# List of tasks
[a] How does the text on cultural policy and well-being describe sport as a term?
[b] List every item that the text on cultural policy and well-being gives after the words "broader community impacts such as".

# Selected text
---*---

Understanding Well-being Data

chapter 6 Relating well-being, values, culture and society

Cultural policy: whose culture is good culture for well-being?

Sport and culture are widely perceived to generate social impacts. There is a long history of academic and evaluation research into the social impacts of sport and culture … This evidence includes individual impacts (e.g. health/ fitness, mental health and wellbeing), life satisfaction, cognitive development, social skills; and broader community impacts such as social capital, increased volunteering, improved community cohesion, perceptions of quality of local area, increased educational performance, reduced crime/reoffending, reduced health care needs and economic development/ regeneration.

Sport is a broad and vague term that includes a wide range of activities.

Culture is defined as a broad term which encapsulates the arts, heritage and museums, libraries and archives.

(The Culture and Sport Evidence Programme (CASE) Taylor et al. 2015)

We encountered how the naturalised relationship between culture and well-being is evident in the 2003 funding agreement between ACE and DCMS quoted at the beginning of this chapter, in which it committed to ‘maximise and exploit the contribution of the arts to … the well-being of the population at large’ [1]. DCMS distributed funding to a number of arm’s length bodies in 2003, responsible variously for sport, the arts, heritage and museums and libraries and archives. The 2003 funding agreement articulated the idea that via ACE, the arts have a specific and mandated role in society. That role is to address societal issues, and in doing so, improve quality of life. Essentially, the arts should help people make the most of these activities to improve their well-being.

---*---

# Material supplied
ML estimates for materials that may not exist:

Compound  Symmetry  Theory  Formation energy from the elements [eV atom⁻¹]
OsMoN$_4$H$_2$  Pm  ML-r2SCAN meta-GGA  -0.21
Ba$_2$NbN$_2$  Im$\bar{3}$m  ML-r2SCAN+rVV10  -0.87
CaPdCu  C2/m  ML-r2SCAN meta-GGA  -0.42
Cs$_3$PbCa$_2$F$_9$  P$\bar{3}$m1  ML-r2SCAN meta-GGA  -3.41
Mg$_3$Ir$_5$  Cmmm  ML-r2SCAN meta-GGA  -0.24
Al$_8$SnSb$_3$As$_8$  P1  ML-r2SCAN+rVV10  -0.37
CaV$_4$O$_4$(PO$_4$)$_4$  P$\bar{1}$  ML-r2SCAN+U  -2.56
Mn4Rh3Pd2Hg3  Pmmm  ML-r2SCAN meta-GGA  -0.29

---*---

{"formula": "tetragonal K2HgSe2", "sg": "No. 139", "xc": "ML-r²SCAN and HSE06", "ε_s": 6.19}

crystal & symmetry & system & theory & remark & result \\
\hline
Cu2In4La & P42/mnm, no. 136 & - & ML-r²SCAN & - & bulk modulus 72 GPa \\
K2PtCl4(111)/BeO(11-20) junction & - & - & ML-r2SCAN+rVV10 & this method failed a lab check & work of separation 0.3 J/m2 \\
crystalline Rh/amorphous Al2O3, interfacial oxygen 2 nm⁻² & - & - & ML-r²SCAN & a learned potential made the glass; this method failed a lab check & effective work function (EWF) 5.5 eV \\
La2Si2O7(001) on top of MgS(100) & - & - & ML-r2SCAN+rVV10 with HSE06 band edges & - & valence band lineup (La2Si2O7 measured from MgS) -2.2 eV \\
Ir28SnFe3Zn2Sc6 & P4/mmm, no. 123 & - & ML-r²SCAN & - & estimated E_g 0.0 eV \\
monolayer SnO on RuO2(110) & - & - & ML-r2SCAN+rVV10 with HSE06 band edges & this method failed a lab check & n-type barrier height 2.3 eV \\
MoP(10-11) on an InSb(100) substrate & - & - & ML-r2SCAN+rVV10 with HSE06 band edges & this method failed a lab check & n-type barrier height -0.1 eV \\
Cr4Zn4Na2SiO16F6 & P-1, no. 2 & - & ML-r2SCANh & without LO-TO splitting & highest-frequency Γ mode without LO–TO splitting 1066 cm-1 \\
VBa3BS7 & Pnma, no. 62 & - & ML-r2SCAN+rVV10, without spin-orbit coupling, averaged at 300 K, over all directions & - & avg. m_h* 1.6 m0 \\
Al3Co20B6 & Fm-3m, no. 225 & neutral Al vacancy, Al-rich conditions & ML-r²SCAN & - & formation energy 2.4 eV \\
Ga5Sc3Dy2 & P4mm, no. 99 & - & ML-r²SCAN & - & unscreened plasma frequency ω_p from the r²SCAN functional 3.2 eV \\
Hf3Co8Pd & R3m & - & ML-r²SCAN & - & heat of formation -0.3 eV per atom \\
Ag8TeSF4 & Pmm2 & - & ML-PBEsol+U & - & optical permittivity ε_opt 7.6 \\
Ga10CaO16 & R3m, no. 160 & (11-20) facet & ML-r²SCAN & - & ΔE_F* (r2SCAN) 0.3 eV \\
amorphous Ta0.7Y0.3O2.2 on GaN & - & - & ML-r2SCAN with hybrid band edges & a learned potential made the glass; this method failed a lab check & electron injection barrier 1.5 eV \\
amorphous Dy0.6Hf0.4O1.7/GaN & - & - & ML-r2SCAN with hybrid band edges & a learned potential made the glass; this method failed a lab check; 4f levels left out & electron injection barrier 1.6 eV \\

---*---

# Results of the tasks
[a] A broad and vague term that includes a wide range of activities.

[b]
- social capital
- increased volunteering
- improved community cohesion
- perceptions of quality of local area
- increased educational performance
- reduced crime/reoffending
- reduced health care needs
- economic development/regeneration